His father Melvin was a high school basketball star who went on to play in college, although Sir can’t recall where.
“I know he didn’t graduate,” said Washington, a gifted player himself.
As a sophomore playing with older cousin Kentrell, Washington led Western to a 23-5 record in 2011.
Kentrell went on to play at Hofstra but later left the team and hasn’t graduated. Meanwhile, Washington’s family moved to another neighborhood and he enrolled at Clark High School.
A reflection of its neighborhood, Clark has 130 teachers and staff for more than 3,000 students. Almost one quarter of them won’t graduate.
Even as a teen, Washington knew that it would take more than a basketball to get out of North Las Vegas – or even to UNLV, the local team that was still a galaxy away for a kid with poor grades.
“But I wanted to show my mom and dad that I can go to college and play the game I love,” Washington said.
By his junior year, Washington was on the recruiting radar of Legans and former head coach Jim Hayford. Conversations with the staff at Clark High revealed something remarkable.
“His grades weren’t great,” Legans said. “But in talking to his principal and his counselor, they loved the kid. He was always helping people, and walking the teachers to their cars.”
Washington also helped Clark on the basketball court. As a senior in 2012-13, Washington averaged almost 15 points and 5 1/2 rebounds while leading Clark to a 29-3 record.
His college dreams were shrouded by self-doubt, but Washington persevered, finished with a 2.0 grade-point average and signed with Eastern as a Prop 48.
Thriving at EWU
As a partial qualifier, Washington could practice with the Eagles but not play. The toughest workouts were with his tutors, who pushed him harder than the coaches.
“Coming to college, I felt like classes were going to be super hard, but they were always behind me, making sure I got it right,” Washington said.
On the court, Washington struggled with injury in 2014-15. Thought to be out for the season with a nagging injury, it was later found to be merely a bruised patella.
Cleared to play, he finally saw action in the Eagles’ NCAA Tournament game against Georgetown and finished with six points and two rebounds.
As Eastern’s sixth man for much of the last three seasons, Washington averaged 5.7 points as a sophomore and almost seven last year.
His biggest game came last year against Weber State – 16 points in an 82-72 win that put the Eagles in second place in the Big Sky Conference standings.
Washington also saw the country and made friendships on what Legans calls “a team without cliques.”
“He learned that not everyone out there is bad,” Legans said. “It makes me happy to see that kind of thing.”
Washington continued to work, focusing on school and “making sure I stay on track to graduate,” he said.
Washington also discovered the joy of fatherhood. He and girlfriend Veronica have a 2 1/2-year-old daughter, Ava.
A special homecoming
Even before the Eagles landed in Las Vegas last November, the Washington family – including a cousin named Mister – was preparing a special homecoming.

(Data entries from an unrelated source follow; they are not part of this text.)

| crystal | symmetry | system | functional | remark | result |
|---|---|---|---|---|---|
| uranium technetium carbide (UTcC₂) | Pnma | (100)-oriented surface, top layer UTc, then C | DFT-r2SCAN | - | isotropic surface stress f (tensile positive) 0.4 N/m |
| dysprosium cobalt carbide (DyCoC) | P4₂/mmc | (001)-oriented surface, top layer Dy, then CoC | DFT-r2SCAN | - | WF 3.31 eV |
| monoclinic HfO₂ | P2₁/c | (101̄)-oriented surface, top layer O, then Hf | DFT-r2SCAN | - | Δz of surface O (positive away from the slab center) 0.11 angstrom |
| Ag2InGaTe2Se2 | C2 | Se vacancy | DD-RSH-CAM | - | (2+/0) transition level above the valence band 0.51 eV; (2+/0) transition level below the conduction band 0.96 eV |
| C16 Zr2Ni | I4/mcm | (211) surface, ending in Ni over Zr | DFT-r2SCAN | - | γ_surf 1.86 J/m2 |
| half-Heusler CoTiAs | F4̄3m | (100)-oriented surface, top layer a half layer of Co, then TiAs | DFT-r2SCAN | - | γ_surf 2.40 J/m2 |
| Mg4Pt3Au | P4/mmm | (101) surface, ending in half a plane of Pt over Mg and Pt | DFT-r2SCAN | - | isotropic surface stress f (tensile positive) 1.3 N/m |
| ruthenium phosphide (RuP₃) | P1̄ | phosphorus vacancy, 2i Wyckoff site with reduced coordinates (0.16, 0.78, 0.34) | r2SCAN with HSE06 band edges | further charges may be stable | number of unpaired spins in charge state +1 0.00; number of unpaired spins in charge state 0 1; number of unpaired spins in charge state -1 2 |
| silver magnesium gallium fluoride (AgMgGaF₆) | P3̄1c | silicon replacing gallium | r2SCAN with HSE06 band edges | - | (1+/0) donor level above the valence band 4.32 eV; (1+/0) donor level below the conduction band 0.24 eV |
| AgNbO₇Se₂ | Cmcm | (310)-oriented surface, top layer OSe (out of O₂Se), then 2 O, a half layer of Ag, Se, 2 O, O (out of O₂Se) and Nb₂O₂ | r2SCAN+rVV10 | - | Δz of surface Se (positive away from the slab center) 0.06 angstrom; Δz of surface O (positive away from the slab center) 0.67 angstrom |
| AuPS₄ | P1̄ | chlorine replacing sulfur, 2i Wyckoff site with reduced coordinates (0.33, 0.97, 0.83) | r2SCAN+rVV10 with HSE06 band edges | - | zero-phonon line (ZPL) for electron capture at q = +1 1.28 eV; relaxation energy E_rel (electron capture, initial charge +1) 0.60 eV; avg. phonon energy (e⁻ capture at q = +1) 28 meV; classical NMP barrier (e⁻ capture, initial charge state +1) 0.20 eV; free-to-bound emission peak (radiative electron capture, initial q = +1) 0.69 eV; emission FWHM at room temperature for electron capture in charge state +1 0.43 eV |
| copper mercury indium sulfide (CuHg₂InS₄) | Pmn2₁ | Cu/Hg site exchange, charge: 0 | DFT-r2SCAN | - | close anti-site pair energy 0.18 eV |
| strontium nickel fluoride (SrNi₂F₆) | P3̄1m | (112̄0)-oriented surface, top layer 2 F, then F | r2SCAN+U | - | γ_surf 0.75 J/m2 |
| barium zinc fluoride (Ba₂ZnF₆) | I4/mmm | barium vacancy | r2SCAN with HSE06 band edges | further charges may be stable | number of unpaired spins in charge state -1 1; number of unpaired spins in charge state -2 0.00 |
| AcSF | P4/nmm | Ce on Ac's site | r2SCAN with HSE06 band edges | - | (1+/0) donor level above the valence band 0.91 eV; (1+/0) donor level below the conduction band 2.01 eV |
| strontium molybdenum fluoride (SrMoF₆) | R3̄ | (0001)-oriented surface, top layer Sr, then 3 F, from the bulk band edges | r2SCAN+U | - | VBM depth below vacuum 6.02 eV |
| magnesium zirconium nitride (MgZr₆N) | P1̄ | (031)-oriented surface, top layer 3 Zr, then MgN | DFT-r2SCAN | - | isotropic surface stress f (tensile positive) 1.6 N/m |
| barium niobium oxide (Ba₄Nb₂O₉) | P6₃/m | thulium replacing barium, defect at 4f (1/3, 2/3, 0.14), optimal synthesis conditions for its formation | r2SCAN with HSE06 band edges | - | ΔE_f(q = +1) with the Fermi energy at the VBM -2.23 eV; ΔE_f(q = 0) with the Fermi energy at the VBM 1.77 eV; ΔE_f(q = -1) with the Fermi energy at the VBM 6.40 eV |
| zinc beryllium telluride (ZnBe₃Te₄) | P4̄3m | zinc vacancy | r2SCAN with HSE06 band edges | further charges may be stable | (1-/2-) double acceptor level above the valence band 0.90 eV; (1-/2-) double acceptor level below the conduction band 1.81 eV |
| La₃Pt₄ intermetallic | R3̄ | (101̄1)-oriented surface, top layer La, then Pt and Pt | DFT-r2SCAN | - | WF 2.84 eV |
| BaCo₂P₂O₈ | R3̄ | (011̄5)-oriented surface, top layer O, then O | r2SCAN+U | - | γ_surf 0.72 J/m2 |
| arsenopyrite-type RhP₂ | - | phosphorus vacancy, Wyckoff position 4e (0.34, 0.62, 0.13), at the chemical potential limit most favorable to the defect | r2SCAN with HSE06 band edges | further charges may be stable | formation energy ΔE_f with the Fermi level at the center of the bandgap 2.50 eV |
| bismuth tantalum oxide (Bi₇Ta₃O₁₈) | P1 | neutral oxygen vacancy, Wyckoff position 1a at (0.74, 0.53, 0.06), O-rich limit | DFT-r2SCAN | - | unrelaxed formation energy E_f 3.45 eV; Δμ_tot 0.0 Bohr magnetons |
| Au₄Al intermetallic | P2₁3 | neutral gold vacancy, Wyckoff position 12b (0.03, 0.86, 0.7), in the Au-rich limit | DFT-r2SCAN | - | defect formation energy 0.39 eV |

As Washington recalls, “My mom called and said, ‘We’ll have the whole team over and we’ll cook them dinner.’ ”
The neighborhood was “an eye-opener” for some players, Legans said, “but once we got to the house, and see how happy they were to see the guys.”
For Washington, the games against UNLV, Georgia State and Eastern Kentucky offered a chance to see how far he’s come.
“It was a great chance to catch up with family,” said Washington, who finally realized a childhood dream.
“If I can’t play for UNLV, at least I could play against them,” he said.
Now the games are down to a handful. Montana and Montana State are in town this week, and Senior Day is on March 3.
That part hasn’t sunk in yet.
“It’s gone by so fast, it seems like it was just my first day here,” Washington said.
Dreams are still there to be made, either by playing abroad or putting his communications degree to use.
“His transformation has been unbelievable,” Legans said.